Why is there no coverage of anti-war Ron Paul's massive $4 million raised online by grassroots supporters on Monday? This Guy Fawkes Day "money bomb" has astounded the mainstream media in the States. It was not even an official campaign.

Yet this site, its sister "Britain and America" and the British media are ignoring it. Are they taking orders from the neo-cons or the Government? I bet that the Editor has had his instructions from David Frum and his chums at National Review.

Yet Another Anon

No-one thinks that war is the first option
First option to what, it depends on the circumstances - the options available depend on the particular situation.

The Iranian authorities are relatively benign, unlike Al Qaeda or the Ba'athist Party they are genuinely trying to improve Iran, certainly they are seriously flawed but they have neither the dogmatic negativity of Al Qaeda that almost seems to feel guilty about the concept of improving things for people, or the corrupt power crazed squandering of resources out of sheer vanity and sleaze that came to characterize Ba'athism especially the Iraqi Ba'ath Party.

In Zimbabwe as in Iraq there is the squandering of resources, what should be a rich country made poor - environmental destruction, persecution of minority groups and creation of a narrow favoured elite.

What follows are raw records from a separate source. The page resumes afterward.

Bi3InS2SeTe3 (Imm2, No. 44) / PBEsol (remark: doubtful: the cell and its end members may not have kept one structure) / energy of mixing from In4S2SeTe3 and Bi4S2SeTe3 in the Imm2 structure -3.112 meV/atom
Calculated properties

Cs3KRe2N6 (Cm) / r²SCAN / crystal density 5.37 g/cc / signed distance to the hull of all other phases (positive above) 13 meV atom⁻¹ / cohesive energy 4.37 eV/atom
Ba4SrFeW2O12 (C2/m) / r2SCAN+U / crystal density 7.01 g/cc / signed distance to the hull of all other phases (positive above) 13 meV atom⁻¹
Zn16Zr15TiN32 (P3m1) / r²SCAN / cell volume per atom 12 Å^3/atom
Be3TeSe2 (Imm2) / r2SCAN+rVV10 / cell volume per atom 19 Å^3/atom
GeS2 (P42/nmc) / optB86b-vdW / cell volume per atom 22 Å^3/atom; vs experiment: GeS2 (I-42d): volume = 22.88 Å³/atom (diffraction)
Mn3Co2Ni (P-3m1) / r²SCAN / ΔHf -0.2 eV/atom
Zr3Si2 (P4/mbm) / GGA-PBEsol / ΔHf -1.0 eV/atom; vs experiment: formation enthalpy = -92 kcal/mol (tetragonal)
CaVP4O12 (C2/c) / r2SCAN+U / shear modulus 30 GPa / Young's modulus of elasticity 76 GPa
Cu2ZnGe5P8 (P-4), temperature: 300 / Boltzmann equation in r2SCAN+rVV10 / isotropically averaged lattice contribution to the thermal conductivity at room temperature (vdW-corrected r2SCAN) 40.5 W/mK / r2SCAN BTE phonon thermal conductivity κph in the direction of poorest heat conduction at room temperature 38.15 W/mK / lattice thermal conductivity anisotropy ratio κ_max/κ_min at room temperature (BTE, r2SCAN) 1.09 / mean ratio of phonon line width to phonon frequency at room temperature (DFT-BTE, r2SCAN) 0.59 %
WMo3Se2S6 (R3m) / HSE06+D3 / calculated Eg (direct) 1.23 eV / calculated electronic band gap Eg with SOC included 0.97 eV / crystal density 6.62 g/cc / signed distance to the hull of all other phases (positive above) 27 meV atom⁻¹
InGaP2 (Pmn21) / r2SCAN+rVV10 / calculated Eg (direct) 1.50 eV; vs experiment: InGaP2 (alloy, F-43m): band gap = 1.9 eV (295 K)
AlSnNbO6 (P42nm) / r²SCAN / cell volume per atom 11 Å^3/atom
CsWOF6 (Cm) / r2SCAN+rVV10 / cell volume per atom 16 Å^3/atom
CsRbGa2TaO5(AsO4) (Pm) / r²SCAN / shear modulus 32 GPa / Young's modulus of elasticity 81 GPa
Ba2Ta15O32 (R-3) / r²SCAN / calculated band gap 0.0 eV
Sc4TiN5 (I4/m) / r²SCAN / crystal density 4.51 g/cc / signed distance to the hull of all other phases (positive above) 7 meV atom⁻¹ / N(EF) 0.18 per eV per atom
MnPd2 [Immm] was studied in MACE-MPA-0 (machine-learned potential) (remark: not the ground state; without LO-TO splitting), where its highest-frequency Γ mode without LO–TO splitting equals 186 1/cm.
Ga$_{3}$B$_{2}$P$_{5}$ [R3m] was studied in optB86b-vdW, where its calculated band gap equals 0.64 eV.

{"formula": "trigonal ReMoS3Se", "sg": "#156", "case": "+0.5% equibiaxial strain in (0001)", "xc": "PBE+D3(BJ)", "computed band-gap energy [eV]": 0.0}
{"formula": "triclinic lithium manganese(III) oxide", "sg": "#2", "xc": "HSE06", "computed band-gap energy [eV]": 3.6}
First-principles data

ZnCuSi (space group F-43m)
functional: PBEsol
volume: 14.8 Å³/atom

cubic YCu₄Ag (space group #216)
functional: HSE06
remark: doubtful: it includes the strain energy of another functional's geometry
formation energy: -0.22 eV/atom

Li2SiS3 (Cmc21, orthorhombic) / r²SCAN+rVV10 / mean atomic volume: 19 Å^3/atom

Task: estimate the transition-state theory on rev-vdW-DF2//r²SCAN+rVV10 result for the reaction [C4H9O3P]H* + MoO2Cl2 → [C4H9O3P]MoO2Cl* + HCl at a full inhibitor layer of butylphosphonic acid (bound by BuPO3H2 + OH* → PC4H10O3* + H2O; 3.4 per nm²) on amorphous SiO2 surface with an OH density of 4.1 nm⁻² (1.45 nm² periodic slab, gas held at 10 Pa) (remark: not checked against measurements; a chelated product may be lower; one patch of a glass that a learned potential made; the slab has a lower form; with estimated vibrations).
Answer: log10 of the net rate per site in s⁻¹ at 250 °C, for this reaction in the absence of competing ones 1.0, log10 of the net rate per site in s⁻¹ at 400 °C, for this reaction in the absence of competing ones 0.7 and log10 of the net rate per site in s⁻¹ at 550 °C, for this reaction in the absence of competing ones 0.5

Q: What does transition-state theory on r²SCAN+rVV10 give for the reaction Mo(PhEt)2 → C16H19Mo* + H* (by C-H scission; Mo(PhEt)2 = bis(ethylbenzene)molybdenum) at a full inhibitor layer of acetic acid (bound by AcOH → C2H3O2* + ½ H2; 7.4 per nm²) on W (110), bare (1.48 nm² periodic slab, gas held at 10 Pa) (remark: not checked against measurements; a structure isn't fully relaxed; from a constrained structure, not a true saddle; the final products' energy is unknown; the inhibitors move aside, over an unknown barrier; with estimated vibrations)?
A: The log10 of the net rate per site in s⁻¹ at 150 °C, for this reaction in the absence of competing ones is -51.3, the log10 of the net rate per site in s⁻¹ at 250 °C, for this reaction in the absence of competing ones is -42.1 and the log10 of the net rate per site in s⁻¹ at 350 °C, for this reaction in the absence of competing ones is -35.8.

Task: estimate the transition-state theory on r²SCAN+rVV10 result for the reaction [CHO2]* + Ru(tmm)(CO)3 → [CHO2]Ru(tmm)(CO)2* + CO (Ru(tmm)(CO)3 = tricarbonyl(trimethylenemethane)ruthenium) at a full inhibitor layer of HCOOH (bound by HCOOH + NH2* → CHO2* + NH3; 4.3 per nm²) on amorphous Si3N4 with 4.3 NH2 and 4.3 NH per 100 Å² of surface (1.16 nm² periodic slab, gas held at 10 Pa) (remark: not checked against measurements; an unconfirmed saddle; its edge-sharing tetrahedra may be unusually reactive; one patch of a glass that a learned potential made; the slab has a lower form; with estimated vibrations).
Answer: log10 of the net rate per site in s⁻¹ at 150 °C, for this reaction in the absence of competing ones -15.6, log10 of the net rate per site in s⁻¹ at 250 °C, for this reaction in the absence of competing ones -12.6 and log10 of the net rate per site in s⁻¹ at 350 °C, for this reaction in the absence of competing ones -10.6

Q: What does transition-state theory on r²SCAN+rVV10 give for the reaction Ru(EtCp)(NC4H4) → Ru(EtCp)* + NC4H4* (Ru(EtCp)(NC4H4) = (ethylcyclopentadienyl)(pyrrolyl)ruthenium) at a full inhibitor layer of (dimethylamino)trimethylsilane (bound by SiMe3(NMe2) → SiC5H14N* + ½ H2; 1.9 per nm²), less one molecule per cell, on Ru (0001), bare (1.57 nm² periodic slab, gas held at 10 Pa) (remark: not checked against measurements; from a constrained structure, not a true saddle; the product can fall back, so it assumes a further step that takes 1 s; with estimated vibrations)?
A: The log10 of the net rate per site in s⁻¹ at 150 °C, for this reaction in the absence of competing ones is 1.0, the log10 of the net rate per site in s⁻¹ at 250 °C, for this reaction in the absence of competing ones is 1.0 and the log10 of the net rate per site in s⁻¹ at 350 °C, for this reaction in the absence of competing ones is 1.0.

rhombohedral Li7SbO6 (R3, rhombohedral), under +3.6% shear between [1-100] and [11-20]; RPBE; energy relative to the unstrained cell: 2.010 meV/atom; shear stress: 1.639 GPa
cubic CdHg3Se4 (P-43m, cubic), -1.5% (001) biaxial strain; Stillinger-Weber (force field); energy relative to the unstrained cell: 2.833 meV/atom; mean in-plane stress, positive in tension: -1.091 GPa
cubic Sn3Sb2 (Pn-3m, cubic), +1% (001) biaxial strain; DFT (PBE); energy relative to the unstrained cell: 0.234 meV/atom; mean in-plane stress, positive in tension: 0.168 GPa
orthorhombic PtNiSi2 (Pmn2_1, orthorhombic), -3% biaxial strain parallel to (001), zero out-of-plane strain; PET-MAD-S 1.6 (machine-learned potential); energy relative to the unstrained cell: 31.57 meV/atom; mean in-plane stress, positive in tension: -13.45 GPa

When C4H20B4Cl2N2O6 (space group P-1) (at 0.5 gigapascals) is calculated with r2SCAN+D4, the computed smallest direct gap is 4.382 eV. We ran SCAN+rVV10 on C5H4N2O2 (space group P21/m) ([010] axis strained by -3%, remaining dimensions unchanged) and found that its computed smallest direct gap is 3.164 eV.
Calculated properties

Calculations on Cu<sub>2</sub>YKO<sub>4</sub> (Amm2) with PBEsol yield a formation energy of -1.57 eV atom⁻¹.

Calculations on BiLiO<sub>3</sub> (R-3c) with PBEsol+D3 (remark: doubtful: it includes the strain energy of another functional's geometry) yield a formation energy of -1.33 eV atom⁻¹.

Calculations on Mo<sub>3</sub>HfTe<sub>8</sub> (Pm) with vdW-DF-cx (remark: doubtful: it includes the strain energy of another functional's geometry) yield a formation energy of -0.30 eV atom⁻¹.

Calculations on CdPbS<sub>2</sub> (P-6m2) with r2SCAN+rVV10 yield a formation energy of -0.45 eV atom⁻¹.

With r2SCAN, we obtain for MnLi<sub>2</sub>F<sub>6</sub> (Cmmm) (remark: doubtful: it includes the strain energy of another functional's geometry) a formation energy of -2.82 eV atom⁻¹.

Calculations on ordered Sr<sub>0.5</sub>Ca<sub>0.5</sub>TaO<sub>3</sub> (P4/mmm) with PBE yield a formation energy of -2.82 eV atom⁻¹.

With r2SCAN, we obtain for Mo<sub>2</sub>HfSi<sub>2</sub> (I4/mmm) (remark: doubtful: it includes the strain energy of another functional's geometry) a formation energy of -0.30 eV atom⁻¹.

Calculations on Ni<sub>4</sub>CoFe<sub>3</sub>Mn<sub>2</sub> (P4mm) with PBE yield a formation energy of 0.00 eV atom⁻¹.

First-principles data

AM05 run on 2H delafossite CuInO₂, under uniaxial strain of +2% in the [0001] direction finished: total energy per atom referenced to zero strain = 3.787 meV atom⁻¹
WC run on GeSiO₄ (I4̄), under biaxial strain of -1% in the (001) plane finished: total energy per atom referenced to zero strain = 0.347 meV atom⁻¹, average in-plane stress (tensile positive) = -0.332 GPa
MACE-MPA-0 (machine-learned potential) run on CdZn5O6 (P3m1), -1% biaxial strain in the (0001) plane finished: total energy per atom referenced to zero strain = 1.497 meV atom⁻¹, average in-plane stress (tensile positive) = -1.854 GPa
Stillinger-Weber (force field) run on CdZn₃S₃Se (R3m), under uniaxial strain of -0.5% in the [0001] direction finished: total energy per atom referenced to zero strain = 0.186 meV atom⁻¹, tension-positive uniaxial stress = -0.549 GPa
DFT (PBE) run on CsRbO (F4̄3m), under biaxial strain of -1.5% in the (001) plane, other dimensions fixed finished: total energy per atom referenced to zero strain = 2.595 meV atom⁻¹, average in-plane stress (tensile positive) = -0.973 GPa
PET-OMat-S (machine-learned potential) run on SnBi₂Se₂S (Imm2), under uniaxial strain of +0.5% in the [010] direction finished: total energy per atom referenced to zero strain = 0.266 meV atom⁻¹, tension-positive uniaxial stress = 0.617 GPa
DFT (PBEsol) run on HfTiO₄ (P2₁), under uniaxial strain of +1% in the [001] direction finished: total energy per atom referenced to zero strain = 0.633 meV atom⁻¹, tension-positive uniaxial stress = 2.309 GPa
PBE+D3(BJ) run on cubic SrF₂ (Fm3̄m), under biaxial strain of -1.2% in the (110) plane finished: total energy per atom referenced to zero strain = 1.792 meV atom⁻¹, average in-plane stress (tensile positive) = -1.458 GPa
PET-OMat-S (machine-learned potential) run on L10 PtZn (P4/mmm), under biaxial strain of -2% in the (001) plane finished: total energy per atom referenced to zero strain = 6.809 meV atom⁻¹, average in-plane stress (tensile positive) = -3.812 GPa
SevenNet-l3i5 (machine-learned potential) run on Sr₂RuSnO₆ (C2/m), under uniaxial strain of +1% in the [100] direction finished: total energy per atom referenced to zero strain = 0.616 meV atom⁻¹, tension-positive uniaxial stress = 1.502 GPa
rVV10 run on Co₂Au₃In₃ (P3m1), under uniaxial strain of -3% in the [0001] direction (remark: doubtful) finished: total energy per atom referenced to zero strain = 1.672 meV atom⁻¹
DFT (PBEsol) run on GaAl3N4 (P-43m), -2% biaxial strain in the (001) plane finished: total energy per atom referenced to zero strain = 7.716 meV atom⁻¹, average in-plane stress (tensile positive) = -5.873 GPa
r²SCAN run on cubic Rh4Ga3Ge (Im-3m) (remark: the magnetic order is undecided) finished: magnetic moment = 0.04 μB/atom
HSE06+D3 run on IrPTe (Pca21) finished: magnetic moment = 0.00 μB/atom
optB86b-vdW run on rhombohedral ScCl3 (R-3) finished: magnetic moment = 0.00 μB/atom
r²SCAN+rVV10 run on rhombohedral KBaI3 (R-3) finished: magnetic moment = 0.00 μB/atom
r²SCAN run on tetragonal La3Ge2N6 (I4/mmm) finished: magnetic moment = 0.00 μB/atom
r²SCAN run on tetragonal CsW2As2 (I4/mmm) finished: magnetic moment = 0.00 μB/atom
r²SCANh run on tetragonal RbNaMg2H6 (P4/mmm) finished: magnetic moment = 0.00 μB/atom
r²SCAN+rVV10 run on GdZrSb (I4/mmm) (remark: the magnetic order is undecided) finished: magnetic moment = 2.61 μB/atom
r²SCAN run on CsCaHfF7 (Cmcm) finished: magnetic moment = 0.00 μB/atom
r²SCAN run on CaScO(BO3) (Pnma) finished: magnetic moment = 0.00 μB/atom
r²SCAN run on rhombohedral Rh3In4Ge3 (R-3m) finished: magnetic moment = 0.00 μB/atom
r²SCAN run on B2 TiRu (Pm-3m) finished: magnetic moment = 0.00 μB/atom
r²SCAN run on orthorhombic SmSF (Amm2) (remark: 4f moments left out) finished: magnetic moment = 0.00 μB/atom
r²SCAN run on trigonal LaCuSe2 (P3m1) finished: magnetic moment = 0.00 μB/atom
r²SCAN run on tetragonal ThIrP (I41md) finished: magnetic moment = 0.00 μB/atom
r²SCAN run on orthorhombic PuFeC2 (Amm2) finished: magnetic moment = 0.94 μB/atom
r²SCAN run on Bi3Rh3W5O24 (P1) finished: magnetic moment = 0.00 μB/atom
r²SCAN run on hexagonal La3CuAl5 (P-62m) finished: magnetic moment = 0.00 μB/atom
r²SCAN run on monoclinic Hf3N4 (C2/m) finished: magnetic moment = 0.00 μB/atom
r²SCAN+rVV10 run on orthorhombic BaLu2Se4 (Pnma) finished: magnetic moment = 0.00 μB/atom
r²SCAN run on monoclinic Li2SrCaN2 (P21/m) finished: magnetic moment = 0.00 μB/atom
PBEsol run on tetragonal ErTaOs2 (P4/mmm) (remark: 4f moments left out) finished: magnetic moment = 0.00 μB/atom
r²SCAN run on tetragonal Ac2MgThO6 (P4/mmm) finished: magnetic moment = 0.00 μB/atom
PBEsol run on ScRuSi (Pnma) finished: magnetic moment = 0.00 μB/atom
r²SCAN run on HfTiNi2P2 (Pmn21) finished: magnetic moment = 0.00 μB/atom
r²SCAN run on Li2ZnCl4 (I4/mmm) finished: magnetic moment = 0.00 μB/atom
HSE06+D3 run on YBiO2S (P3m1) finished: magnetic moment = 0.00 μB/atom
r²SCAN run on tetragonal Ba3Tb8HgPd4O20 (I4/m) (remark: 4f moments left out) finished: magnetic moment = 0.00 μB/atom
r²SCAN+rVV10 run on hexagonal Zr2CdC (P63/mmc) finished: magnetic moment = 0.00 μB/atom
r²SCAN run on monoclinic AgCdInS3 (Cc) finished: magnetic moment = 0.00 μB/atom
r²SCAN run on monoclinic Ba5Nb2O10 (Pm) finished: magnetic moment = 0.00 μB/atom
r²SCAN+rVV10 run on tetragonal TiO(SeO4) (P4/n) finished: magnetic moment = 0.00 μB/atom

Calculations on orthorhombic Pb₂CaTe₃ (space group Immm) with MACE-MPA-0 (machine-learned potential) (remark: without LO-TO splitting) yield a highest phonon wavenumber at q = 0 (without LO–TO splitting) of 146 cm-1.
With PET-MAD-S 1.6 (machine-learned potential), we obtain for orthorhombic Pt₃Ti₂ (space group Cmcm) (remark: without LO-TO splitting) a highest phonon wavenumber at q = 0 (without LO–TO splitting) of 277 cm-1.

Calculated properties

crystal; space group; functional; lattice constant a [Å]; lattice constant c [Å]
HgCdSeTe; R3m; DFT-PBE; 4.554; 22.28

{"formula": "NaAuO", "sg": "Cmme", "xc": "PBEsol", "CBM effective mass [mₑ]": 0.89}
{"formula": "LaScTaNbO8", "sg": "Cm", "case": "1/1 SL", "xc": "r2SCAN+D3(BJ)-ATM", "remark": "doubtful", "CBM effective mass [mₑ]": 1.60}
{"formula": "YScO3", "sg": "P6_3/mmc", "xc": "PW91", "CBM effective mass [mₑ]": 0.92}
{"formula": "MgCdGe2As4", "sg": "I-4", "case": "1/1 SL", "xc": "SCAN", "CBM effective mass [mₑ]": 0.05}
{"formula": "Cu2ScGaO4", "sg": "P-3m1", "case": "1 + 1 superlattice", "xc": "LDA+U", "CBM effective mass [mₑ]": 0.45}
{"formula": "SrTiO3", "sg": "P4mm", "xc": "PBE", "CBM effective mass [mₑ]": 0.61, "experimental value": "SrTiO3 (Pm-3m): electron mass 1.5 mₑ (a cyclotron mass, at a low temperature, by quantum oscillations, on electron-doped single crystals)"}
{"formula": "MgCdZn2O4", "sg": "Pm", "case": "1/1 SL", "xc": "mBJ", "CBM effective mass [mₑ]": 0.36}
{"formula": "GeS2", "sg": "Ibam", "xc": "LDA", "CBM effective mass [mₑ]": 0.52}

Calculated properties

[r²SCAN] MgCd2SSe2 (space group #164): computed band gap = 0.88 eV
[PBE] strontium chromium rhenium oxide (space group #225), (111) biaxial strain, ε = +3% (remark: doubtful): computed band gap = 0.00 eV; vs experiment: Sr2CrReO6 (Fm-3m): band gap 0.21 eV (film, optical absorption and electrical transport)
[HSE03] RbMg4ScAs4 (space group #10), (001) plane strained biaxially by +3%, remaining dimensions unchanged: computed band gap = 1.02 eV
[r²SCAN] GeZrO4 (space group R-3m): computed band gap = 2.17 eV
[r2SCAN0] dolomite-type BaB2TiO6 (space group R-3), +3% uniaxial strain along [0001]: computed band gap = 5.47 eV
[PBE0] ordered WS1.5Se0.5 (space group #8), (100) biaxial strain, ε = +1%: computed band gap = 1.98 eV
[LDA] HfZr3O8 (space group P-42m): computed band gap = 3.99 eV
[LDA] AlYO3 (space group #156): computed band gap = 3.07 eV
Crystal, Symmetry, System, experiment, Method, Remark, Result
MgCdSSe, #160, -, -, rSCAN, -, calculated smallest direct gap 1.639 eV
MnFeAs2O6, Cm, +1% biaxial strain in the (001) plane, -, DFT-PBE, -, volume 13.4 Å³/atom
In2GaAlS6, #8, +2% biaxial strain parallel to (010), -, HSE06@PBE, -, calculated smallest direct gap 2.469 eV
CdHgSe2, #160, -, -, PET-OMat-S (machine-learned potential), without LO-TO splitting, highest zone-center phonon 168 cm-1
InGaN2, P-4m2, -1% biaxial strain in the (001) plane, -, GFN1-xTB (tight binding), -, lowest optical phonon at the zone centre (negative if imaginary) 102.8 cm⁻¹
TaCr4C5, R-3m, spins ferromagnetic, -, DFT-PBE, -, density of states within about 0.2 eV of the Fermi level 0.636 states/eV per atom; spin polarisation near the Fermi level 37.81 %; largest spin moment on one atom 1.420 μB
L12 Ni3Ga, -, -, -, MACE-MPA-0 (machine-learned potential), -, volume 11.5 Å³/atom
Nb5Ti3N8, P2/m, -, -, DFT-PBEsol, -, shortest distance from Nb to its first shell of neighbours 2.164 Å; longest distance from Nb to its first shell of neighbours 2.215 Å
Ga4Al2P3Sb3, #6, -, -, PET-OMat-S (machine-learned potential), -, lowest optical phonon at the zone centre (negative if imaginary) 40.39 cm⁻¹
high tridymite (SiO2), -, under uniaxial strain of -0.8% in the [0001] direction, "unstrained SiO2 (rutile (stishovite), P42/mnm): highest zone-centre phonon 967 cm⁻¹ (Raman scattering)", DFT-PBEsol, without LO-TO splitting, highest zone-center phonon 1263 cm-1
ZrO2, #137, +1% biaxial strain parallel to (110), "unstrained ZrO2 (tetragonal, P42/nmc): highest zone-centre phonon 648 cm⁻¹ (powder, Raman spectroscopy)", DFT-PBEsol, without LO-TO splitting, highest zone-center phonon 631 cm-1
Al2PSb, #160, -, -, PET-MAD-S 1.6+D3(BJ) (machine-learned potential), -, volume 24.4 Å³/atom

* Ra6ThO8 (Fm-3m): r2SCAN + SOC spin-orbit splitting energy Δ_0 of the valence band 0.015 eV, valence-band spin splitting 0.00 meV, valence-band spin-splitting constant 0.00 eV Å, spin-orbit-induced spin splitting in the conduction band 0.00 meV, conduction-band spin-splitting coefficient α 0.00 eV Å
* Rb2Na2CdP2 (R-3m): r2SCAN+rVV10 energy offset between the first and second valence bands 0.00 eV
* Sr3In9Ge2 (Immm): DFT-r2SCAN In–Ge nearest-neighbor distance 2.81 Å, distance between nearest indium atoms 2.87 Å, Sr–Ge nearest-neighbor distance 3.34 Å, Sr–In nearest-neighbor distance 3.57 Å
* SrPb2O2Te (P21/m): r2SCAN+rVV10 Pb–O nearest-neighbor distance 2.19 Å, Sr–O nearest-neighbor distance 2.48 Å, Pb–Te nearest-neighbor distance 3.06 Å
* Sc2Ni3Ru (R-3m): DFT-r2SCAN R(450 nm) 61 %, R(550 nm) 62 %, R(633 nm) 66 %, R(650 nm) 66 %
* Mg2Ag4Sn (Immm): DFT-r2SCAN product of resistivity and electron mean free path along the least favourable axis 15.4 ×10⁻¹⁶ Ω m²
* C12H14Br2CuN2 (P21/c): r2SCAN+rVV10 mean Bader effective charge Q_B of N -1.33 e, mean Bader effective charge Q_B of H 0.07 e, mean Bader effective charge Q_B of Cu 0.96 e, mean Bader effective charge Q_B of C 0.16 e, mean Bader effective charge Q_B of Br -0.59 e
* AgAuZn (Imm2): DFT-r2SCAN abs. cross section per particle volume (small sphere in water, 400–700 nm) 25 μm²/μm³, abs. cross section per particle volume (small sphere in water, 700–1350 nm) 1.3 μm²/μm³
* NbVRh (Imma): DFT-r2SCAN Nb 4d PDOS at E_F (states/eV/Nb atom) 1.25, V 3d PDOS at E_F (states/eV/V atom) 0.93, Rh 4d PDOS at E_F (states/eV/Rh atom) 0.48
* Y2Pt4ZnGe3 (P-4m2): DFT-r2SCAN ε_2 at 3 eV excluding the intraband (Drude) term 8.7, ε_2 at 5 eV excluding the intraband (Drude) term 7.8
* VTc2Se4 (P1): DFT-r2SCAN volume 21.1 Å³/atom
* PbMnNpO5 (P-1): r2SCAN+U volume 15.7 Å³/atom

First-principles data

ScRuIrIn (space group Pmmm, no. 47); r²SCAN; field gradient Vzz (Sc) 0.43 ×10²¹ V/m²; field gradient's asymmetry (Sc) 0.44; quadrupole coupling size (Sc) 2.27 MHz; highest NQR line (Sc) 0.477 MHz; field gradient Vzz (Ru) 3.68 ×10²¹ V/m²; field gradient's asymmetry (Ru) 0.48
C<sub>15</sub>H<sub>16</sub>N<sub>4</sub>O (space group P-1, no. 2); r²SCAN+rVV10; field gradient Vzz (O) -12.9 ×10²¹ V/m²; field gradient's asymmetry (O) 0.71; quadrupole coupling size (O) 7.97 MHz; highest NQR line (O) 2.21 MHz
CdGa2Br2Cl6 (space group P-3); r²SCAN+rVV10; field gradient Vzz (Cd) -0.169 ×10²¹ V/m²; field gradient's asymmetry (Cd) 0.00; field gradient Vzz (Ga) -5.64 ×10²¹ V/m²; field gradient's asymmetry (Ga) 0.00; quadrupole coupling size (Ga) 23.3 MHz; highest NQR line (Ga) 11.7 MHz
Tb<sub>4</sub>HfAl<sub>15</sub> (space group R-3m, no. 166); r²SCAN; field gradient Vzz (Hf) 5.86 ×10²¹ V/m²; field gradient's asymmetry (Hf) 0.00; quadrupole coupling size (Hf) 478 MHz; highest NQR line (Hf) 102 MHz
Sc<sub>4</sub>Ni<sub>2</sub>RhZn (space group R-3m, no. 166); r²SCAN; field gradient Vzz (Ni) -0.29 ×10²¹ V/m²; field gradient's asymmetry (Ni) 0.00; quadrupole coupling size (Ni) 1.12 MHz; highest NQR line (Ni) 0.559 MHz; field gradient Vzz (Rh) 0.31 ×10²¹ V/m²; field gradient's asymmetry (Rh) 0.00
NaLiMoF6 (space group C2/c); r²SCAN+U; field gradient Vzz (Na) -0.59 ×10²¹ V/m²; field gradient's asymmetry (Na) 0.23; quadrupole coupling size (Na) 1.47 MHz; highest NQR line (Na) 0.744 MHz; field gradient Vzz (Li) 0.07 ×10²¹ V/m²; field gradient's asymmetry (Li) 0.83
Rb<sub>2</sub>AgMnS<sub>4</sub> (space group Fddd, no. 70); r²SCAN+rVV10; field gradient Vzz (Mn) 0.93 ×10²¹ V/m²; field gradient's asymmetry (Mn) 0.12; quadrupole coupling size (Mn) 7.45 MHz; highest NQR line (Mn) 2.23 MHz; field gradient Vzz (S) -7.87 ×10²¹ V/m²; field gradient's asymmetry (S) 0.84
SrIrGa (space group C2/m, no. 12); r²SCAN; field gradient Vzz (Sr) 5.18 ×10²¹ V/m²; field gradient's asymmetry (Sr) 0.82; quadrupole coupling size (Sr) 38.2 MHz; highest NQR line (Sr) 6.01 MHz; field gradient Vzz (Ga) 5.97 ×10²¹ V/m²; field gradient's asymmetry (Ga) 0.68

First-principles data

Compound	System	Functional	Remark	Solution energy at the most stable site (per atom, from F2 gas) [eV]
an extra F atom in amorphous Ta2N	in one cell, at the most stable site, with nearby atoms Ta 2.15, Ta 2.19, Ta 2.26 Å away, without zero-point energy	PBEsol on rescaled r2SCAN geometries	not checked against measurements; a learned potential made the glass	-3.19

Robert Mugabe has declared not only that he wants to continue as President, but far worse that he wants to pick his successor, therefore options of assassination, fostering a military coup or even outright regime change are all valid options.

If China were to attack Taiwan then it would be valid to meet that military force with military force by the US\UK and maybe other NATO allies.

In Chechnya or Tibet because of the long establishment of military powers there coupled with the ramafications, maybe it would not be appropriate.

If Spain were to send forces into Gibraltar then a military response from the UK as a first course of action would be appropriate.

Treaty arrangements can make military action the first option from a moral standpoint such as when Germany invaded Poland in 1939.

If Indonesia invaded Australia it would be appropriate to send forces to help Australia.

In the Balkans it was appropriate to take action against Serbia and the Bosnian Serbs, generally the tendency has been in the 20th century to be far to slow to move to military action and so been perceived as being weak.